Romeo Blue by Phoebe Stone; Arthur A. Levine Books/Scholastic, 350 pages ($16.99). Ages 8 to 12.


Stone, who lives in Middlebury, Vt., specializes in excellent coming-of-age novels probing early adolescence, the bridge between childhood and adolescence, and creating memorable narrative voices.

This haunting, lovely sequel to the highly praised “The Romeo and Juliet” picks up the story of Flissy Bathburn, whose parents have left her with her grandmother in Bottlebay, Maine, while they are off in Europe doing something secret and dangerous for the Allied side. Her uncle Gideon, a teacher dubbed “Mr. Bathtub,” fills in the parental role, but then himself must head for Europe on a mission. Stone beautifully evokes the blossoming relationship between Flissy and Derek, a foster child living with Grandmother Bathburn, and the different person Flissy has become from the child she used to be. Among the book’s memorable characters are Flissy’s colorful Aunt Miami and Miami’s beau, the local postman, who turns out to be a gifted poet. U.S. spymaster William Donovan even makes an appearance. Stone is a marvelous writer, and she offers a vivid setting, in the small community of Bottlebay, while hauntingly evoking the terror of an adolescence spent with loved ones in danger, in a world at war, when the outcome of that war was uncertain and spies and Uboats were lurking about. Among her other excellent books for this age group are “All the Blue Moons at the Wallace Hotel,” “Deep Down Popular” and “The Boy on Cinnamon Street.”

– Jean Westmoore


The Kings and Queens of Roam by Daniel Wallace; Touchstone, 288 pages ($24)


“Once upon a time” is probably the most seductive phrase in the language of books. Add a forest, a witch, a giant and a princess, and children are enchanted beyond any reasonable doubt: No need to know the story’s setting (it’s a kingdom!) or the king’s reasons for beheading his daughter’s suitors one by one (they gave the wrong answer!).

Even adult readers still warm to the tall tale, the fable and the fairy tale. Maybe that’s the reason I was already thoroughly sucked into the spooky yet oh-so-familiar world of “The Kings and Queens of Roam” by the time its narrator explained that “it’s impossible to say exactly where Roam is,” and that it was “shadowed by dark green forests full of bears and wild dogs.” It’s the fifth novel from Alabama native Daniel Wallace, best known for “Big Fish,” a book that summoned up a magical realism unique to the South.
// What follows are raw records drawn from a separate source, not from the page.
Estimates, from a fitted model

ML-estimated θ_D [K]:
Ca0.4Ba0.6 = 135
YbPt2O4 = 302
HfRh2In = 304
LuPd4S = 247
B2RuO = 594
Sr0.985Eu0.0014Ba0.0056VO2.91 = 584
Ti5GeSb3 = 354
As1.95P0.05S3 = 199
Ni4Sb7.53Sn4.47 = 247
TmSiPt2 [Fm-3m] = 276
SrNiO = 319
LuNiCu4 = 308
Fe3B8W7 = 564
Ca8Mn2GaN8 = 452
Cu3BiSe4 = 198
Nb3Pd [Pm-3n] = 319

Wallace followed up with “Ray in Reverse,” “The Watermelon King” and “Mr. Sebastian and the Negro Magician.” All share his signature use of fantasy and real life to examine the importance and consequence of story – both those we tell others and the ones we tell ourselves.

“Kings and Queens of Roam” returns to those consequences in the tale of a 100-year-old town inhabited by a handful of eccentric natives and the ghosts of everyone who ever lived there.Founded by greedy industrialist Elijah McCallister, Roam once boasted a thriving silk industry.

Gina Webb, Atlanta Journal-Constitution


Lucky Bastard by Deborah Coonts; Forge, 352 pages ($25.99)


Mysteries that feature large swaths of humor must balance the line between the comic and the thoughtful nature of crime fiction.

Deborah Coonts has no trouble brewing a fine mix of wit and seriousness in her highly entertaining “Lucky Bastard,” the fourth in her Lucky O’Toole series.

Coonts finds plenty of laughs in the artificial city of Las Vegas, which may have invented the phrase “over-the-top,” and in her heroine, who is the acerbic head of customer relations at the gaudy Babylon Hotel, a mega casino-resort on the Vegas strip. But “Lucky Bastard” quickly takes a more somber tone when the plot deals with a young woman’s death and the weighty themes of unconditional love, secret lives and past transgressions. And as much as Vegas lends itself to a laugh riot, “Lucky Bastard” also delves into the city’s infrastructure where inefficient storm drains can become deadly when jammed with unexpected summer monsoon showers.

The energetic “Lucky Bastard,” and Coonts’ other novels in her series, may be the only sure bet that Las Vegas can offer.